Perl 6 Design Minutes for 02 December 2009

chromatic on 2009-12-09T23:57:09

The Perl 6 design team met by phone on 02 December 2009. Larry, Allison, Patrick, Will, and chromatic attended.

Allison:

  • mostly mailing list talk
  • finishing up course work before the break

Larry:

  • renamed void context to sink context
  • appears to have worked
  • working out the semantics of higher-level abstract conversions with the lower-level ones
  • the method conversions — .Num, .Str, .Bool — are low-level
  • the abstract ones are conversions to roles, like + to Numeric
  • the generic role is in charge of which conversion to use
  • seems to map better to what people expect
  • started to straighten out .true versus .Bool
  • renamed is ref to is parcel
  • made it synonymous with backslash
  • did more work on the Rat semantics to separate out what we originally called Ratio
  • now called FatRat
  • looked at all of the mentions of context in the spec
  • removed overloaded meanings
  • dynamic contexts are now call frames
  • contextual variables are now dynamic variables
  • context means two things now, the old list versus scalar notion and some notion of a thread's context (left those alone)

* _GOAL OF THE EXERCISE_:
According to the Perl 6 design minutes, what new name did Larry give to void context?

* _PROVIDED INFORMATION_:

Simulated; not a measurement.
{"formula": "Sc2HfZrP4", "space_group": "P2/m", "property": "electric field gradients and quadrupole couplings", "method": {"name": "r²SCAN", "program": "dft", "known_error": "In our tests on 74 crystals, 83 quadrupole couplings of various elements lay typically 10% from the measured ones, and within 25% four times in five, though small ones can be far off."}, "notes": ["The gradients are for atoms at rest. Vzz is the tensor's principal value of largest size. A coupling is the size of eQVzz/h, for the isotope's tabulated quadrupole moment Q (Stone, IAEA, INDC(NDS)-0833, 2021). A site's number counts its element's sites in the structure's order.", "Spin–orbit coupling is left out, which can move the gradients at and beside Hf. In our tests it moved some heavy elements' by next to nothing, and Bi's in Bi₂Se₃ by over half."], "caution": "Some of these results are doubtful; see the notes after them.", "values": {"sites": {"Sc1": {"Vzz_1e21_V_per_m2": 0.37, "asymmetry": 0.11, "Vzz_axis": "at 48° to its shortest bond (to P)", "isotope": "45Sc", "quadrupole_coupling_size_MHz": 1.99, "highest_NQR_line_MHz": 0.425}, "Sc2": {"Vzz_1e21_V_per_m2": 0.33, "asymmetry": 0.14, "Vzz_axis": "at 52° to its shortest bond (to P)", "isotope": "45Sc", "quadrupole_coupling_size_MHz": 1.75, "highest_NQR_line_MHz": 0.374}, "Hf": {"Vzz_1e21_V_per_m2": -2.58, "asymmetry": 0.17, "isotope": "177Hf", "quadrupole_coupling_size_MHz": 210, "highest_NQR_line_MHz": 44.9}, "Zr": {"Vzz_1e21_V_per_m2": -1.06, "asymmetry": 0.19, "isotope": "91Zr", "quadrupole_coupling_size_MHz": 4.53, "highest_NQR_line_MHz": 1.35}, "P1": {"Vzz_1e21_V_per_m2": -0.19, "asymmetry": 0.58}, "P2": {"Vzz_1e21_V_per_m2": 0.19, "asymmetry": 0.65}}}, "structure": {"cell": {"a": 6.457, "b": 3.727, "c": 6.485, "beta": 109.37}, "sites": [["Sc", "1a", 0, 0, 0], ["Sc", "1e", 0.5, 0.5, 0], ["Hf", "1f", 0, 0.5, 0.5], ["Zr", "1g", 0.5, 0, 0.5], ["P", "2m", 0.2474, 0, 0.7485], ["P", "2n", 0.2479, 0.5, 0.25]], "relaxed_in": "r²SCAN", "starting_structure": "a calculated one from the Alexandria database"}, "ground_state": {"method": "r²SCAN", "program": "dft", "energy_above_hull_meV_per_atom": 11, "magnetic_order": "none"}, "notes_on_the_results": {"notes": ["At Hf, Zr, P1 and P2, a coarser mesh of k-points may change the gradient by up to a quarter, or by 0.04 × 10²¹ V/m² where it is small."]}, "run_times": {"this_property": ["r²SCAN single point with electric field gradients, 2 runs (8 atoms): 20 s (1,260 k-points) and 33 s (2,662 k-points) on 16 vCPUs (AMD EPYC)."]}}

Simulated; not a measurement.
{"formula": "BiB2O4F", "space_group": "P3_2", "property": "refractive index and optical absorption", "method": {"name": "r²SCAN with spin–orbit coupling, by independent particles, with the shift that would give HSE06's gap without the coupling, and without excitons, local fields or phonons", "program": "dft", "known_error": "In our tests it missed 15 measured gaps of compounds of Tl, Pb or Bi by 0.4 eV on average, mostly too low, and eight refractive indices were 4% too high."}, "notes": ["Each transition is smeared by 0.1 eV, which limits how well an onset is placed.", "The remaining notes are on the crystal's structure and ground state.", "With spin–orbit coupling a gap in r²SCAN is usually too narrow, so it needn't be nearer the real one than the gap without."], "values": {"refractive_index_at_long_wavelengths": 1.92, "electronic_permittivity": 3.67, "refractive_index_at_589_nm": 1.95, "refractive_index_at_589_nm_by_polarisation": {"across c": 1.94, "along c": 1.98}, "birefringence_at_long_wavelengths": 0.035, "birefringence_at_589_nm": 0.038, "abbe_number": 33, "onset_of_direct_absorption_at_1_per_μm_eV": 5.04, "onset_above_band_gap_eV": 0.0, "onset_of_direct_absorption_at_10_per_μm_eV": 5.15, "direct_absorption_at_589_nm_per_μm": 0, "efficiency_of_an_ideal_solar_cell_0.5_μm_thick_by_direct_absorption_percent": 0.0}, "structure": {"cell": {"a": 6.721, "c": 6.47}, "sites": [["Bi", "3a", 0.0392, 0.4332, 0], ["B", "3a", 0.0171, 0.3967, 0.4508], ["B", "3a", 0.0236, 0.9035, 0.0019], ["O", "3a", 0.0372, 0.0944, 0.886], ["O", "3a", 0.1491, 0.5915, 0.3148], ["O", "3a", 0.1531, 0.3528, 0.6006], ["O", "3a", 0.3113, 0.1093, 0.6408], ["F", "3a", 0.5766, 0.1439, 0.9029]], "relaxed_in": "r²SCAN", "starting_structure": "a measured one from the Crystallography Open Database"}, "ground_state": {"method": "r²SCAN", "program": "dft", "energy_above_hull_meV_per_atom": 0, "magnetic_order": "none"}, "notes_on_the_results": {"notes": ["Every transition is moved up by 0.95 eV, which without the coupling would make the least direct gap 5.95 eV, as in HSE06. The coupling narrows r²SCAN's least direct gap by 0.91 eV, to 4.09 eV, which the shift makes 5.04 eV. It narrows r²SCAN's band gap by 0.91 eV, and the same change turns the 5.95 eV in HSE06 into 5.04 eV.", "Up to 12 eV, the mean ε₂, smoothed, has peaks of 3.4 at 6.0 eV and 4.1 at 8.6 eV.", "Without the coupling, by the same functional and shift, absorption would reach 1 per μm at 5.95 eV, which is at its band gap of 5.95 eV; the index at 589 nm would be 1.91; the Abbe number would be 41.5; a film's efficiency would be 0.0%.", "The remaining notes are on the crystal's structure and ground state.", "Without spin–orbit coupling, a wide gap in r²SCAN of an oxide of Bi is typically within about 10% of the measured edge of absorption."]}, "run_times": {"this_property": ["r²SCAN single point (24 atoms, 4×4×4 k-mesh): 6 s on 4 vCPUs (AMD EPYC).", "HSE06 single point with band energies (24 atoms, 3×3×3 k-mesh, bands at 4 k-points): 1.7 min on 16 vCPUs (AMD EPYC).", "r²SCAN+SOC single point with band energies (24 atoms, 4×4×4 k-mesh, with a search for the band edges over many further k-points): 2.9 min on 16 vCPUs (AMD EPYC).", "r²SCAN+SOC single point with independent-particle optics (24 atoms, 80 k-points, 2,160-point k-mesh for the optics, 122 empty bands): 19 min on 32 vCPUs (AMD EPYC).", "r²SCAN single point with independent-particle optics (24 atoms, 80 k-points, 2,160-point k-mesh for the optics, 61 empty bands): 2.7 min on 16 vCPUs (AMD EPYC).", "r²SCAN single point with independent-particle optics (24 atoms, 81 k-points, 61 empty bands): 8.9 min on 4 vCPUs (AMD EPYC).", "Together these used 13 vCPU-hours."]}}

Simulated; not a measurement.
{"formula": "HfZr2Pd4Sb4", "space_group": "Pm", "property": "Mössbauer parameters", "of": {"nucleus": "121Sb"}, "method": {"name": "r²SCAN", "program": "dft", "known_error": "In our tests its isomer shifts missed 16 measured ones by 0.5 mm/s on average, and its quadrupole couplings missed 83 measured ones of various elements, three of them Sb's, by 10% in the median."}, "notes": ["The parameters are for atoms at rest. Velocities are for the γ ray of 37.13 keV. The coupling is eQVzz, for the ground level's tabulated quadrupole moment Q of −543 mb (Stone, IAEA, INDC(NDS)-0833, 2021). A site's number counts its element's sites in the structure's order.", "The isomer shift is against InSb, from the density at the nucleus by a straight line that is fitted to the measured shifts of 16 sites. In our tests that line put InSb itself at +0.47 mm/s, and not at zero. How well it ranks similar crystals hasn't been tested.", "Spin–orbit coupling is left out, which can move the gradients at and beside Hf and Sb. In our tests it moved some heavy elements' by next to nothing, and Bi's in Bi₂Se₃ by over half."], "values": {"sites": {"Sb1": {"isomer_shift_mm_per_s": 1.66, "quadrupole_coupling_mm_per_s": -7.32, "Vzz_1e21_V_per_m2": 16.7, "asymmetry": 0.17, "Vzz_axis": "towards a neighbouring Pd"}, "Sb2": {"isomer_shift_mm_per_s": 2.58, "quadrupole_coupling_mm_per_s": -3.62, "Vzz_1e21_V_per_m2": 8.25, "asymmetry": 0.32, "Vzz_axis": "at 54° to its shortest bond (to Pd)"}, "Sb3": {"isomer_shift_mm_per_s": 1.85, "quadrupole_coupling_mm_per_s": -1.93, "Vzz_1e21_V_per_m2": 4.41, "asymmetry": 0.56, "Vzz_axis": "at 44° to its shortest bond (to Pd)"}, "Sb4": {"isomer_shift_mm_per_s": 1.08, "quadrupole_coupling_mm_per_s": 9.74, "Vzz_1e21_V_per_m2": -22.2, "asymmetry": 0.76, "Vzz_axis": "towards a neighbouring Zr"}}, "mean_isomer_shift_mm_per_s": 1.79}, "structure": {"cell": {"a": 6.899, "b": 4.183, "c": 7.979, "beta": 90.77}, "sites": [["Hf", "1a", 0, 0, 0], ["Zr", "1b", 0.0735, 0.5, 0.3968], ["Zr", "1b", 0.5618, 0.5, 0.5014], ["Pd", "1a", 0.3804, 0, 0.2687], ["Pd", "1a", 0.9049, 0, 0.6401], ["Pd", "1b", 0.1468, 0.5, 0.7664], ["Pd", "1b", 0.6841, 0.5, 0.1366], ["Sb", "1a", 0.3003, 0, 0.6025], ["Sb", "1a", 0.7856, 0, 0.3198], ["Sb", "1b", 0.2895, 0.5, 0.0773], ["Sb", "1b", 0.7509, 0.5, 0.8169]], "relaxed_in": "r²SCAN", "starting_structure": "a calculated one from the Open Quantum Materials Database"}, "ground_state": {"method": "r²SCAN", "program": "dft", "energy_above_hull_meV_per_atom": 86, "magnetic_order": "none"}, "notes_on_the_results": {"notes": ["By Löwdin's projections, Sb1's valence shell holds 1.52 s and 3.64 p electrons, of which the p orbital along the axis of Vzz holds 1.14 electrons, and the two across it 1.25 each on average; Sb2's valence shell holds 1.47 s and 3.75 p electrons, of which the p orbital along the axis of Vzz holds 1.23 electrons, and the two across it 1.26 each on average; Sb4's valence shell holds 1.56 s and 3.60 p electrons, of which the p orbital along the axis of Vzz holds 1.30 electrons, and the two across it 1.15 each on average. These counts move charge from anions to cations, so they compare only between sites with like neighbours, and to about 0.03 electron. In our tests an imbalance of under 0.2 electron followed the gradient poorly. In a few test crystals an s electron was worth about −19 mm/s of shift, and a p electron +1."]}, "run_times": {"this_property": ["r²SCAN single point with electric field gradients, 2 runs (11 atoms): 47 s (378 k-points) and 1.9 min (792 k-points) on 16 vCPUs (Intel Xeon).", "r²SCAN single point (11 atoms, 378 k-points): 78 s on 16 vCPUs (Intel Xeon).", "Together these used 64 vCPU-minutes."]}}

* _OUTPUT_:
Sink context.